Raising three teenagers as a single parent is no Contiki cruise at the best of times. But when I decided we should all set sail for a six-month screen-free adventure, it suddenly came closer to "The Caine Mutiny," with me in the Bogart role.

There were lots of reasons why we pulled the plug on our electronic media ... or, I should say, why I did, because heaven knows my children would have sooner volunteered to go without food, water, or hair products. At ages fourteen, fifteen, and eighteen, my daughters and my son don’t use media. They inhabit media. And they do so exactly as fish inhabit a pond. Gracefully. Unblinkingly. And utterly without consciousness or curiosity as to how they got there.

Discuss: Would your family unplug for six months?

They don’t remember a time before e-mail, or instant messaging, or Google. Even the media of their own childhood — VHS and dial-up, Nintendo 64 and “cordful” phones — they regard as relics, as quaint as inkwells. They collectively refer to civilization pre–high-definition flat screen as “the black and white days.”

My kids — like yours, I’m guessing — are part of a generation that cut its teeth, literally and figuratively, on a keyboard, learning to say “’puter” along with “Mama,” “juice,” and “Now!” They’re kids who’ve had cell phones and wireless Internet longer than they’ve had molars. Who multitask their schoolwork alongside five or six other electronic inputs, to the syncopated beat of the Instant Messenger pulsing insistently like some distant tribal tom-tom.

Wait a minute. Did I say they do their schoolwork like that? Correction. They do their life like that.

When my children laugh, they don’t say “ha ha.” They say “LOL.” In fact, they conjugate it. (“LOL at this picture before I Photoshopped your nose, Mom!”) They download movies and TV shows as casually as you or I might switch on the radio. And when I remind them piracy is a crime, they look at one another and go “LOL.” (“Aargh, me hearty!” someone adds, as if to an imaginary parrot, and they LOL again, louder this time.) These are kids who shrug when they lose their iPods, with all five thousand tunes and Lord-knows-what in the way of video clips, feature films, and “TV” shows (like, who watches TV on a television anymore?). “There’s plenty more where that came from,” their attitude says. And the most infuriating thing of all? They’re right. The digital content that powers their world, like matter itself, can never truly be destroyed. Like the Magic Pudding of Australian legend, it’s a dessert bar that never runs out of cheesecake.

There’s so much that’s wonderful, and at the same time nauseating, about that.

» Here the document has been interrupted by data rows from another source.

Calculated properties

Calculations on rhombohedral InKS2 [R-3m] with r2SCAN yield a calculated Kane energy at the minimum direct band gap of 0.00 eV and a calculated absorption onset relative to the band gap of 0.34 eV.
Calculations on hexagonal SnNaP [P63mc] with DD-r²SCANH with spin-orbit coupling yield a calculated VBM–CBM gap of 1.28 eV. Experiment gives it an optical gap of 0.95 eV (from a Tauc plot for an indirect gap, at an unstated temperature, by diffuse reflectance).
With r²SCAN, averaged at 300 K, we obtain for CdCN2 [R3m] a ⟨mh*⟩ of 1.41 m0.
With a calculation of effective masses (r²SCAN on HSE06's structure, without spin-orbit coupling), we obtain for LiCuSnSe3 [Cm] a lowest hole effective mass in any crystal direction of 0.29 m0, a hole effective mass in the heaviest direction of 18.81 m0, an energy separation to the next band at the valence band maximum of 0.70 eV, a smallest vertical gap to the next band up among states near the conduction band edge of 2.08 eV, a smallest energy separation to the next band among states near the valence band maximum of 0.21 eV and a direction-averaged effective mass of electrons or holes, whichever is heavier (r2SCAN) of 0.76 m0.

DFT results

Task: estimate the PET-OMat-S (machine-learned potential) result for In1 La12 Mg2 Pb1 (space group P1).
Answer: atomic volume 34 Å³ per atom

Task: estimate the GGA-PBE result for a Vac_Hf^{0} center (site 2 of 2) in Hf3 O8 Zr1 (space group I-42m) (24-atom supercell).
Answer: net spin magnetization integrated over the cell 4.001 μ_B and largest local magnetic moment (spin contribution) 0.556 μ_B

Task: estimate the GGA-PBE result for the (11-20) face of Ba1 Ca1 Ga4 P4 (space group P-3m1) (slab thickness = 7.9 Å).
Answer: mean nearest-neighbor separation 2.465 angstrom, extent of the slab's atomic coordinates along the surface normal 6.738 angstrom and shortest nearest-neighbor distance 2.293 angstrom

Q: What does GGA-PBE give for C1 N1 Nb2 (space group P3m1)?
A: The cell length a is 3.302 angstrom, the cell length c is 5.806 angstrom, the density ρ is 6.418 g/cm³, the mean nearest-neighbor separation is 2.033 angstrom and the shortest nearest-neighbor distance is 2.033 angstrom.

Task: estimate the RPBE result for the (11-20) face of α-germanium telluride (space group R3m) (slab thickness = 6.3 Å).
Answer: IP 5.0 eV

Q: What does GGA-PBEsol give for the (11-20) surface of In2GaAlSb4 (space group P3m1) (8.9 Å film)?
A: The γ_surf is 0.4 J/m².

Q: What does r2SCAN meta-GGA give for the (110) face of rock-salt lead selenide (space group Fm-3m) (slab thickness = 10.8 Å)?
A: The EA is 4.3 eV.
In experiments on PbSe (Fm-3m), the electron affinity is 4.2 eV.

Q: What does PBE+D3(BJ) give for a freestanding sheet of S4 Se2 Sn3 (space group P-1) (number of layers: 2)?
A: The theoretical lowest direct bandgap is 1.197 eV.

Task: estimate the GGA-PBE result for palladium (Pd) (space group Fm-3m).
Answer: polycrystalline shear modulus in the Voigt-Reuss-Hill approximation 44.30 GPa, Young's modulus E in the Hill approximation 122.4 GPa, C11 204.7 GPa, C12 156.1 GPa, C44 66.12 GPa and isotropic Poisson ratio (VRH) 0.382
Experimentally, it has a shear modulus of 43.6 GPa (fcc), a Young's modulus of 112 GPa (fcc, 298 K), a C11 of 222.13 GPa (single crystal, 293 K, ultrasonic), a C12 of 177.1 GPa (single crystal, 293 K, ultrasonic), a C44 of 71.37 GPa (single crystal, 293 K, ultrasonic) and a Poisson's ratio of 0.372.

Q: What does GGA-PBEsol give for YSc4Al2InN8 (space group Pm)?
A: The theoretical bandgap is 0.7 eV.

Task: estimate the PET-OMat-S (machine-learned potential) result for the (11-20) face of Cd3 Se2 Te1 (space group P3m1) (slab thickness = 6.6 Å).
Answer: γ_surf 0.2 J/m²

Q: What does MACE-MPA-0 (machine-learned potential) give for the (100) face of zirconium titanate (ZrTiO4) (space group I-4m2) (slab thickness = 5.9 Å)?
A: The γ_surf is 0.6 J/m².

Q: What does PBE+D3(BJ) give for the (001) face of sodium hexafluorophosphate (NaPF6) (space group Fm-3m) (slab thickness = 11.7 Å) (remark: doubtful: it includes the strain energy of another functional's geometry)?
A: The γ_surf is 0.2 J/m².

Q: What does r2SCAN meta-GGA give for a S_As center in sperrylite (platinum diarsenide) (substituted fraction x = 1/16)?
A: The cell length a is 6.011 angstrom, the average bond length at the dopant site (4 nearest neighbors) is 2.478 angstrom and the relative variation of the volume per atom is 0.117 %.

Q: What does GGA-PBE give for magnesium metastannate (MgSnO3) (space group R32) (remark: doubtful)?
A: The harmonic mean of the directional hole effective masses is 2.160 m₀.

Task: estimate the SevenNet-l3i5+D3(BJ) (machine-learned potential) result for Bi1 Sb3 Se4 Te2 (space group Pm).
Answer: atomic volume 28 Å³ per atom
Calculated properties

At the GGA-PBEsol level, Cu3Au-type Mn$_3$Sb shows an average DOS within approximately ±0.2 eV of the Fermi level of 0.383 states/eV per atom, a mean magnitude of the group velocity on the Fermi surface of 2.352 10⁵ m/s, a spin polarization near the Fermi level of -7.44 % and a largest on-site spin moment of 2.007 μ_B.
At the HSE12s level, the (11$\bar{2}$0) surface of CaCoNi$_2$Ga$_4$ [R$\bar{3}$m, #166] (10.0 Å film) shows an average DOS within approximately ±0.2 eV of the Fermi level of 0.461 states/eV per atom.
At the r²SCAN level, Sn$_3$P$_4$ [R$\bar{3}$m, #166] shows an average DOS within approximately ±0.2 eV of the Fermi level of 0.199 states/eV per atom.
At the r²SCAN level, a (110) film of MnFe3PtPd (about 8 Å thick (on the ordered crystal's own axes), with Ti for the outermost Mn) (remark: doubtful) shows an average DOS within approximately ±0.2 eV of the Fermi level of 0.712 states/eV per atom, a spin polarization near the Fermi level of -52.84 % and a largest on-site spin moment of 3.600 μ_B.
According to WC, the (110) surface of Hf$_3$Zn$_2$ [P4/mmm, #123] (9.1 Å film) has an average DOS within approximately ±0.2 eV of the Fermi level of 1.007 states/eV per atom.
According to HISS, the (100) surface of SrAu2ZnSn [I-4m2] (4.4 Å film) has an average DOS within approximately ±0.2 eV of the Fermi level of 0.605 states/eV per atom.
At the WC level, the (11$\bar{2}$0) surface of BaHfAu$_2$Ga$_2$ [P$\bar{6}$m2, #187] (4.4 Å film) shows an average DOS within approximately ±0.2 eV of the Fermi level of 0.786 states/eV per atom.
According to r²SCAN, the (010) surface of SrPd$_2$Al [Pmmn, #59] (3.4 Å film) (remark: doubtful) has an average DOS within approximately ±0.2 eV of the Fermi level of 1.353 states/eV per atom.
According to GGA-PBEsol, the (100) surface of FePt$_3$Ga [C2/c, #15] (6.5 Å film) has an average DOS within approximately ±0.2 eV of the Fermi level of 0.637 states/eV per atom and a largest on-site spin moment of 3.181 μ_B.
According to DFT-LDA, the (001) surface of LaBi$_2$Sb$_2$ [Cmcm, #63] (4.7 Å film) has an average DOS within approximately ±0.2 eV of the Fermi level of 0.425 states/eV per atom.
According to DFT-LDA, a (010) slab of Mg$_5$Rh$_6$Bi (about 13 Å thick ({110} on the underlying cubic axes)) has an average DOS within approximately ±0.2 eV of the Fermi level of 0.470 states/eV per atom.
According to rev-vdW-DF2, ZrTiPdIn [P4mm, #99] has an average DOS within approximately ±0.2 eV of the Fermi level of 1.034 states/eV per atom and a mean magnitude of the group velocity on the Fermi surface of 2.635 10⁵ m/s.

The Winter of Our Disconnect — aka The Experiment (as we all eventually came to call it) — was in some ways an accident waiting to happen. Over a period of years, I watched and worried as our media began to function as a force field separating my children from what my son, only half ironically, called RL (Real Life). But to be honest, the teenagers weren’t the only ones with dependency issues. Although a relatively recent arrival to the global village, I’d been known to abuse information too. (Sneaking my iPhone into the toilet? Did I have no self-respect?) As a journalist, it was easy to hide my habit, but deep down I knew I was hooked.

The Winter of Our Disconnect started out as a kind of purge. It ended up as so much more. Long story short: Our digital detox messed with our heads, our hearts, and our homework. It changed the way we ate and the way we slept, the way we “friended,” fought, planned, and played. It altered the very taste and texture of our family life. Hell, it even altered the mouthfeel. In the end, our family’s self-imposed exile from the Information Age changed our lives indelibly — and infinitely for the better. This book is our travel log, our apologia, our "Pilgrim’s Progress" slash "Walden Pond" slash "Lonely Planet Guide to Google-free Living."

At the simplest level, "The Winter of Our Disconnect" is the story of how one highly idiosyncratic family survived six months of wandering through the desert, digitally speaking, and the lessons we learned about ourselves and our technology along the way. At the same time, our story is a channel, if you’ll excuse the expression, to a wider view — into the impact of new media on the lives of families, into the very heart of the meaning of home.